Comment: We today continue to share in such systems. Political rule in a 
democracy includes working together so that our laws and public conduct reflect our legitimate self-interest.

Calvinists and Puritans

The Calvinists and the Puritans viewed all associations beyond a gathering or a crowd as covenantal. They made a distinction between the church covenant, based on each member’s possession of the Holy Spirit, and the civil covenant, which is inclusive, based on each citizen’s possession of reason.
–cf. Johannes Althusius, Politica methodice digesta, in Oliver O’Donovan and 
Joan Lockwood O’Donovan, From Irenaeus to Grotius, 761-762; and Stephen Charles 
Mott, A Christian Perspective on Political Thought (Oxford U., 1993), 153-154. 

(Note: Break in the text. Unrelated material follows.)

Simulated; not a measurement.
{"formula": "K2(O2)Cl", "space_group": "I4/mmm", "property": "effective masses", "method": {"name": "r²SCAN without spin–orbit coupling or phonons, as the bare bands' conductivity masses, averaged over each edge's carriers at 300 K", "program": "The DFT code and BoltzTraP2 26.3.1"}, "notes": ["A carrier's mass is the harmonic mean over directions.", "The distance to the next band is the least at one k-point, among the states within 0.1 eV of the edge.", "The masses are averaged over magnetic domains.", "The moments are held in their order, which a real crystal may have lost at 300 K. Another order, even of nearly the same energy, can halve or double a heavy mass.", "Values are capped at 50 mₑ. A heavier mass is only rough, and the interpolation's noise can make it far too light.", "The remaining notes are on the crystal's structure and ground state.", "Where the moments lie on non-metals, the gap in r²SCAN can be far narrower than a hybrid functional's.", "r²SCAN can choose the wrong magnetic order, or give one to a crystal that really has none."], "caution": "Some of these results are doubtful; see the notes after them.", "values": {"electron_mass_mₑ": 8.7, "electron_masses_by_direction_mₑ": {"in the ab plane": 10, "along c": 6.6}, "electron_density_of_states_mass_mₑ": 6.0, "effective_density_of_conduction_states_at_300_K_per_cm3": 3.7e+20, "distance_to_the_next_conduction_band_of_its_spin_eV": 3.96, "hole_mass_mₑ": "over 50", "hole_masses_by_direction_mₑ": {"in the ab plane": "over 50", "along c": 36}, "hole_density_of_states_mass_mₑ": 26, "effective_density_of_valence_states_at_300_K_per_cm3": 3.3e+21, "distance_to_the_next_valence_band_of_its_spin_eV": 0.44}, "structure": {"cell": {"a": 5.112, "c": 7.812}, "sites": [["K", "4d", 0, 0.5, 0.25], ["Cl", "2a", 0, 0, 0], ["O", "4e", 0, 0, 0.4146]], "relaxed_in": "r²SCAN", "starting_structure": "a calculated one from the Alexandria database"}, "ground_state": {"method": "r²SCAN", "program": "dft", "energy_above_hull_meV_per_atom": 43, "magnetic_order": "antiferromagnetic", "kind_of_order_is_decided_in_this_method": false}, "notes_on_the_results": {"notes": ["Holes: 78 mₑ in the ab plane and 36.3 along c, with a harmonic mean of 56. Their density-of-states mass, with all bands and valleys, is 25.7 mₑ. At the edge's own wavevector, the next band of its spin lies 0.45 eV lower. Among the states within 0.1 eV of the edge, that vertical distance falls to about 0.44 eV.", "The gap of these bands, 0.77 eV, is well under HSE06's, 2.53, so their edges may be other states than the real ones, or have other shapes.", "The magnetic cell is twice as large as the crystal's primitive cell. That folds the bands, so the next band can be the same one, brought from another wavevector.", "The remaining notes are on the crystal's structure and ground state.", "The magnetic order is undecided, since the lowest states are too close to rank with confidence.", "The pattern of the opposed spins is in doubt, since the order that was lowest in rougher runs seems to lack a change of structure by which the ground state gained. The gap depends on the order: in r²SCAN and on the same k-points, another state, with a net moment of 1.0 μB per formula unit, has a gap that is 0.23 eV narrower.", "In its magnetic order, a distortion strains the crystal by up to 1.5%, which is averaged out in the structure that is given."], "on_the_method": {"known_error": "We have no test on magnets or on bands as narrow as its electrons' and holes', whose masses depend strongly on the functional, and whose real carriers often hop as small polarons."}}, "run_times": {"this_property": ["r²SCAN single point with band energies, 4 runs (10 atoms, 256 k-points, spin-polarised): from 11 s (bands at 56 k-points) to 30 s (bands at 320 k-points) on 16 vCPUs (Intel Xeon), summing to 68 s.", "BoltzTraP2, band interpolation and Boltzmann transport (10 atoms, 6 bands, 83 irreducible k-points): 6 s on 4 vCPUs (AMD EPYC).", "Together these used 19 vCPU-minutes."]}}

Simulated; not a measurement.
{"formula": "K2FeAlB2P4O16(OH)2", "space_group": "P1", "property": "refractive index and optical absorption", "method": {"name": "r²SCAN+U by independent particles, moved to HSE06's gap, without excitons, local fields, phonons or spin–orbit coupling", "program": "dft", "known_error": "We have no test on magnets, and in our tests on 54 other crystals with direct gaps over 1.2 eV, it missed the refractive index measured below the gap by 3% on average."}, "notes": ["In a magnet one shift for all transitions is crude, and those within an ion's own shell, which colour many such crystals, are missing.", "The onsets share the error of HSE06's gap. In our tests on 44 magnetic insulators of 3d metals, HSE06 missed the measured gap, mostly an edge of absorption, by 0.7 eV on average, and was usually too wide.", "The remaining notes are on the crystal's structure and ground state.", "In our tests on oxides, the gap in r²SCAN with a U missed measured ones by 0.5 eV on average, and was about as often too wide as too narrow.", "r²SCAN+U can choose the wrong magnetic order, or give one to a crystal that really has none."], "values": {"refractive_index_at_long_wavelengths": 1.62, "electronic_permittivity": 2.62, "refractive_index_at_589_nm": 1.64, "refractive_index_at_589_nm_by_polarisation": {"at 37° from c": 1.62, "at 40° from b": 1.63, "at 3° from a": 1.65}, "birefringence_at_long_wavelengths": 0.024, "birefringence_at_589_nm": 0.028, "abbe_number": 47, "onset_of_direct_absorption_at_1_per_μm_eV": 4.22, "onset_above_band_gap_eV": 0.01, "onset_of_direct_absorption_at_10_per_μm_eV": 4.44, "direct_absorption_at_589_nm_per_μm": 0, "efficiency_of_an_ideal_solar_cell_0.5_μm_thick_by_direct_absorption_percent": 0.0}, "structure": {"cell": {"a": 5.1, "b": 8.078, "c": 8.261, "alpha": 86.55, "beta": 80.58, "gamma": 86.55}, "sites": [["K", "1a", 0, 0, 0], ["K", "1a", 0.4486, 0.6517, 0.2289], ["Fe", "1a", 0.9879, 0.5196, 0.9286], ["Al", "1a", 0.4567, 0.1288, 0.3072], ["H", "1a", 0.2174, 0.5506, 0.6304], ["H", "1a", 0.2898, 0.208, 0.5946], ["B", "1a", 0.5978, 0.0624, 0.6673], ["B", "1a", 0.8523, 0.5936, 0.5602], ["P", "1a", 0.4991, 0.2611, 0.9343], ["P", "1a", 0.5217, 0.7474, 0.8138], ["P", "1a", 0.9255, 0.9138, 0.4161], ["P", "1a", 0.94, 0.3809, 0.3055], ["O", "1a", 0.0336, 0.5286, 0.6726], ["O", "1a", 0.1804, 0.9785, 0.3205], ["O", "1a", 0.2171, 0.3157, 0.3338], ["O", "1a", 0.2189, 0.3136, 0.9002], ["O", "1a", 0.2724, 0.6811, 0.9151], ["O", "1a", 0.4371, 0.1367, 0.5465], ["O", "1a", 0.4441, 0.93, 0.7649], ["O", "1a", 0.4809, 0.1286, 0.0762], ["O", "1a", 0.5944, 0.6517, 0.6522], ["O", "1a", 0.6514, 0.4087, 0.9642], ["O", "1a", 0.6611, 0.1815, 0.7784], ["O", "1a", 0.692, 0.9328, 0.321], ["O", "1a", 0.7525, 0.7371, 0.9097], ["O", "1a", 0.7664, 0.2471, 0.2709], ["O", "1a", 0.7857, 0.4652, 0.461], ["O", "1a", 0.8529, -0.0022, 0.5825], ["O", "1a", 0.9705, 0.5195, 0.1682], ["O", "1a", 0.9907, 0.726, 0.4536]], "relaxed_in": "r²SCAN+U (U = 2.5 eV on Fe)", "starting_structure": "a calculated one from the Materials Project"}, "ground_state": {"method": "r²SCAN+U", "program": "dft", "energy_above_hull_meV_per_atom": 0, "magnetic_order": "antiferromagnetic"}, "notes_on_the_results": {"notes": ["Every transition is moved up by 1.17 eV, which makes the least direct gap 4.22 eV, as in HSE06. That is also its band gap.", "The transition across r²SCAN+U's least direct gap is weak: its Kane energy 2|p|²/m is 0.03 eV, as a mean over polarisations. No transition at that point up to 3.0 eV higher has a mean Kane energy of 1 eV.", "Some polarisation reaches 1 per μm at 4.22 eV, and at 4.34 eV all of them do, a spread of 0.12 eV. The first polarisation lies at 10° from c and the last at 43° from b, 88° apart.", "Up to 11 eV, the mean ε₂, smoothed by 0.1 eV, has peaks of 0.66 at 4.5 eV and 0.49 at 5.7 eV."]}, "run_times": {"this_property": ["HSE06 single point with band energies (60 atoms, 8 k-points, bands at 5 k-points, spin-polarised): 2.8 min on 32 vCPUs (Intel Xeon).", "r²SCAN+U single point with independent-particle optics (60 atoms, 64 k-points, 338 bands, k·p interpolation between the k-points, spin-polarised): 9.3 min on 16 vCPUs (Intel Xeon).", "r²SCAN+U single point with independent-particle optics (60 atoms, 64 k-points, 1 k-point for the optics, 97 empty bands, spin-polarised): 4.9 min on 16 vCPUs (Intel Xeon).", "Together these used 5.3 vCPU-hours."]}}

Comment: Community organizing engages associations necessary for society in order to determine that the public covenant is obedient to God in assuring the welfare of the individual and the community. To withdraw because the covenant is inclusive is to forsake this responsibility and to abandon God’s sovereignty in public associations.

Roger Williams

Roger Williams compared the commonwealth to a ship in his letter to the town of Providence (January, 1655). In this ship there are “both papists and 
protestants, Jews and Turks.” None are forced to come to the ship’s prayers or worship. The captain, however, must command that “justice, peace, and sobriety, be kept and practiced” among all. All should obey and help in the operation of the ship.
–Puritan Political Ideas, ed. Edmund S. Morgan (Bobbs-Merrill, 1965), 222.

Early19th c. Evangelicals

“In their work the Evangelicals of the Anglican Church welcomed the support not only of Dissenters but also that of the rationalistic Utilitarians. [Jeremy] 
Bentham, who supported the Evangelicals’ work of abolition, is credited with the remark that if being anti-slavist made one a saint, saintship was for him. The Evangelicals wanted reform because men were spiritual beings who were actual or potential sons of God, while Bentham and his followers wanted reform because men had dignity as rational creatures. Bentham emphasized reason and utility based on the greatest good to the greatest number. As long as the efforts of the Utilitarians were directed to the good of men, the Evangelicals would co-operate with them temporarily for a common good end without in any way giving up their religious principles. Evangelicals and rationalistic humanitarians co-operated in the common service of humanity.”
–Earle Cairns, Saints and Society: The Social Impact of Eighteenth Century 
English Revivals and Its Contemporary Relevance (Moody, 1960), 154.

Jonathan Edwards

“So in the more ordinary influences of the Spirit of God on the hearts of 
sinners, he only assists natural principles to do the same work to a greater 
degree, which they do of themselves by nature. Thus the Spirit of God by his 
common influences may assist men’s natural ingenuity, as he assisted Bezaleel and Aholiab in the curious works of the tabernacle: so he may assist men’s natural abilities in political affairs, and improve their courage and other natural qualifications, as he is said to have put his spirit on the seventy 
elders, and on Saul, so as to give him another heart: so God may greatly assist natural men’s reason, in their reasoning about secular things, or about the doctrines of religion, and may greatly advance the clearness of their 
apprehensions and notions of things of religion in many respects, without giving any spiritual sense.
–Jonathan Edwards, Religious Affections (1754).